During Donald Trump’s campaign, his supporters latched onto his anti-establishment message. (Gage Skidmore / CC 2.0)
Since Donald Trump won Tuesday night’s presidential election, there has been mounting speculation about who will join his administration. Although New Jersey Gov. Chris Christie was initially at the head of Trump’s transition team (responsible for helping the president-elect choose his cabinet members), news broke early Friday that Vice President-elect Mike Pence had been appointed the transition team’s chairman.
Trump has said he plans to “[p]ut together the most highly qualified group of successful leaders who will be able to implement our change agenda in Washington.” But his plan hit a roadblock almost immediately with the news that corporate consultants and lobbyists had joined his team.
Jeffrey Eisenach, a consultant who has worked for years on behalf of Verizon and other telecommunications clients, is the head of the team that is helping to pick staff members at the Federal Communications Commission.
Michael Catanzaro, a lobbyist whose clients include Devon Energy and Encana Oil and Gas, holds the “energy independence” portfolio.
Michael Torrey, a lobbyist who runs a firm that has earned millions of dollars helping food industry players such as the American Beverage Association and the dairy giant Dean Foods, is helping set up the new team at the Department of Agriculture.
Throughout his campaign for president, Trump made a point of criticizing the overwhelming power of lobbyists and special interests groups in the American political process.
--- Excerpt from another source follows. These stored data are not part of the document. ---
DFT results

At the DFT (r2SCAN) level, KFe2As2 (I4/mmm) shows a DOS near EF (about ±0.4 eV) of 0.634 states/eV per atom, a spin polarization P close to the Fermi level of -25.32 % and a maximum spin magnetic moment on a single atom of 1.408 μ_B.
At the DFT (PBEsol) level, trigonal ZnSiN2 (#156) shows a calculated largest spacing between adjacent energy levels near the Fermi level of 0.768 eV and a calculated gap between the highest occupied and lowest unoccupied levels of 0.768 eV.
Calculated properties

AcNiOsO6 (space group P312) was studied in r²SCAN+U, where its mean Ni Bader volume equals 8.5 Å³, its mean Ac Bader volume equals 22.6 Å³, its mean Os Bader volume equals 9.5 Å³ and its mean O Bader volume equals 13.9 Å³.

CaCuSbSe3 (space group P21/m) was studied in DFT (r2SCAN), where its E_hull equals 84 meV atom⁻¹, its cohesive energy equals 3.54 eV/atom, its calculated density equals 5.26 g/cm^3 and its formation energy with SOC equals -0.851 eV/atom.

Calculated properties

We ran RPBE on a (10-10)-oriented surface of kappa-phase Hf9Mo4Ge and found that its ΔE_O (RPBE) is -3.25 eV.

When the (001) surface of MgMn2O4 (space group I41/amd) is calculated with RPBE, the ΔE_O (RPBE) is 1.77 eV.

When the (100) surface of Pd4Cu3Ge (space group I4/mmm) is calculated with RPBE, the ΔE_O (RPBE) is 1.15 eV, the ΔE_CO* (RPBE) is -0.97 eV and the relative adsorption energy E_ad(O) − E_ad(CO) at the RPBE level is 2.12 eV.

We ran RPBE on a (01-12)-oriented surface of PdRhO2 (space group R-3m) and found that its ΔE_O (RPBE) is 2.26 eV, its ΔE_Cl (RPBE) is -0.40 eV and its oxygen adsorption energy minus chlorine adsorption energy calculated with the RPBE functional is 2.67 eV.

We ran RPBE on a (010)-oriented surface of Mg2Rh3Si (space group Cmmm) and found that its ΔE_O (RPBE) is -0.21 eV, its ΔE_CO* (RPBE) is -1.95 eV and its relative adsorption energy E_ad(O) − E_ad(CO) at the RPBE level is 1.741 eV.

When a (10-12)-oriented surface of LiHfSe2 (space group P-3m1) (slab: large) is calculated with RPBE, the ΔE_O (RPBE) is -0.82 eV, the ΔE_SH* (RPBE) is -0.91 eV and the relative adsorption energy E_ad(O) − E_ad(SH) at the RPBE level is 0.09 eV.

When a (103)-oriented surface of TaAu5 (space group P4/mmm) (slab: large) is calculated with RPBE, the ΔE_O (RPBE) is -1.151 eV.

When a (001)-oriented surface of HfTa4Mo5 (space group P4/mmm) is calculated with RPBE, the ΔE_O (RPBE) is -2.504 eV.

When a (0001)-oriented surface of kagome Fe3Sn2 is calculated with RPBE, the ΔE_O (RPBE) is -0.11 eV, the ΔE_CO* (RPBE) is -1.28 eV and the relative adsorption energy E_ad(O) − E_ad(CO) at the RPBE level is 1.17 eV.

We ran RPBE on the (110) surface of Fe4Co (space group I4/mmm) and found that its ΔE_O (RPBE) is -0.67 eV, its ΔE_C (RPBE) is 1.25 eV and its carbon adsorption energy minus oxygen adsorption energy calculated with the RPBE functional is 1.92 eV.

When the (221) surface of Fe3Ir5 (space group Cmmm) is calculated with RPBE, the ΔE_O (RPBE) is 0.11 eV, the ΔE_CO* (RPBE) is -1.95 eV and the relative adsorption energy E_ad(O) − E_ad(CO) at the RPBE level is 2.06 eV.

When Er2Cu3Si (space group Pmm2) is calculated with RPBE, the ΔE_O (RPBE) is -2.16 eV, the ΔE_CO* (RPBE) is -1.11 eV and the relative adsorption energy E_ad(O) − E_ad(CO) at the RPBE level is -1.04 eV.

When a (10-12)-oriented surface of BaPdZn (space group P63/mmc) is calculated with RPBE, the ΔE_O (RPBE) is -1.15 eV.

When a (010)-oriented surface of ScGe (scandium monogermanide) (space group Cmcm) is calculated with RPBE, the ΔE_O (RPBE) is -1.27 eV.

When the (102) surface of GdNi2Sn2 (space group P4/nmm) (slab: large) is calculated with RPBE, the ΔE_O (RPBE) is -1.778 eV.

When a (101)-oriented surface of YCoSn (space group Pnma) is calculated with RPBE, the ΔE_O (RPBE) is -1.884 eV.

Simulation summary

At the DFT-PBEsol level, tetragonal TiAgZnIn (P4mm, No. 99) shows a bulk resistivity at room temperature of 20.4 μΩ-cm.

At the DFT-PBEsol level, rhombohedral Sr2CuGa (R3m, No. 160) shows a bulk resistivity at room temperature of 46.6 μΩ-cm.

At the DFT-r2SCAN level, tetragonal Ca2AgAl7 (P-4m2, No. 115) (with the lattice vectors of La2AgAl7) shows a bulk resistivity at room temperature of 19.6 μΩ-cm.

At the DFT-PBEsol level, trigonal PtAl3 (P-3m1, No. 164) (with the lattice vectors of CuAl3) shows a bulk resistivity at room temperature of 7.3 μΩ-cm.

According to DFT-r2SCAN, Sr2PtCu3 (R-3m) (on the lattice of Sr2PtPd3) has a bulk resistivity at room temperature of 65.6 μΩ-cm.

According to DFT-r2SCAN, cubic LiAg (Fd-3m, No. 227) has a bulk resistivity at room temperature of 8.5 μΩ-cm.

At the DFT-r2SCAN level, monoclinic HfNbTi2C4 (P2/m, No. 10) shows a bulk resistivity at room temperature of 17.1 μΩ-cm.

At the DFT-PBEsol level, tetragonal LaNiGa3 (I4mm, No. 107) shows a bulk resistivity at room temperature of 23.1 μΩ-cm.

First-principles data

hybrid DFT (HSE06) gives a sheet of Hf3Se5S (remark: doubtful: it includes the strain energy of another functional's geometry) a mixing enthalpy ΔH_mix with respect to HfSe2 and HfS2 in the same 2D structure of -0.293 meV per atom.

formula; symmetry; system; theory; result
ZrCuSiP; #129; -; PBEsol, Reuss's bound at 300 K; Reuss bulk modulus at 300 K by PBEsol 146 GPa
NaHSe; #160; -; GGA-PBE; "density 2.84 g/cm³; energy above competing phases -25 meV/atom; cohesive energy 2.57 eV/atom"
LuNbO4; #141; -; r2SCAN meta-GGA; net moment 0.00 μB/atom
NaAg2BiCl6; #148; pair: Ag Na; PET-MAD, in a cluster expansion on structures that the potential relaxed and DFT didn't; "disordering temperature by a learned potential's cluster expansion 202 K; temperature of full disorder by a learned potential's cluster expansion 1353 K; share of antisites at 1000 K by a learned potential's cluster expansion 57.5 %; ordering energy by a learned potential's cluster expansion 3 meV per atom"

Less than a month before the election, he vowed to “drain the swamp” of Washington, D.C., insiders by calling for congressional term limits.
Now, however, it seems that the “drain the swamp” mentality has been set aside as the Trump campaign looks to fill the most important positions in a presidential administration.
So far, the media can only speculate who might join the Trump administration—but a preliminary list obtained by BuzzFeed outlines prospective cabinet choices. The potential appointments would likely reinforce a conservative administration and has caused immediate alarm throughout liberal circles.
For instance, Ben Carson, a creationist and retired neurosurgeon, is tapped as a potential secretary of education. Many allies of the Trump campaign are listed, including former New York Mayor Rudy Giuliani as a potential attorney general.
Perhaps most frighteningly for progressives, Myron Ebell—a longtime skeptic of climate change—is a likely choice to head the Environmental Protection Agency.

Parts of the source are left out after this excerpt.